Write every record out again exactly as shown below.

§

Computed values

Within r2SCAN+rVV10, LaTiTe3 (C2/m, No. 12) is found to have a magnitude of the Ti quadrupole coupling constant of 21.0 MHz and a highest-frequency Ti NQR line of 4.50 MHz.

Within r²SCAN, Ag5Au7 (C2/m, No. 12) is found to have a heat of formation of -0.07 eV per atom.

Within r²SCAN, Sc8Ru2Ag (Imm2, No. 44) is found to have a volume-specific absorption cross-section σ_abs/V of a small sphere in H₂O (400–700 nm) of 14 μm²/μm³ and a volume-specific absorption cross-section σ_abs/V of a small sphere in H₂O (700–1350 nm) of 4.4 μm²/μm³.

V3Cr2Mn (P4/mmm, No. 123) was studied in r²SCAN, where its reflectance at a wavelength of 450 nm equals 57 %, its reflectance at a wavelength of 550 nm equals 52 %, its reflectance at a wavelength of 633 nm equals 51 % and its reflectance at a wavelength of 650 nm equals 50 %.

§

● **Result of the exercise**:
Computed values

Within r2SCAN+rVV10, LaTiTe3 (C2/m, No. 12) is found to have a magnitude of the Ti quadrupole coupling constant of 21.0 MHz and a highest-frequency Ti NQR line of 4.50 MHz.

Within r²SCAN, Ag5Au7 (C2/m, No. 12) is found to have a heat of formation of -0.07 eV per atom.

Within r²SCAN, Sc8Ru2Ag (Imm2, No. 44) is found to have a volume-specific absorption cross-section σ_abs/V of a small sphere in H₂O (400–700 nm) of 14 μm²/μm³ and a volume-specific absorption cross-section σ_abs/V of a small sphere in H₂O (700–1350 nm) of 4.4 μm²/μm³.

V3Cr2Mn (P4/mmm, No. 123) was studied in r²SCAN, where its reflectance at a wavelength of 450 nm equals 57 %, its reflectance at a wavelength of 550 nm equals 52 %, its reflectance at a wavelength of 633 nm equals 51 % and its reflectance at a wavelength of 650 nm equals 50 %.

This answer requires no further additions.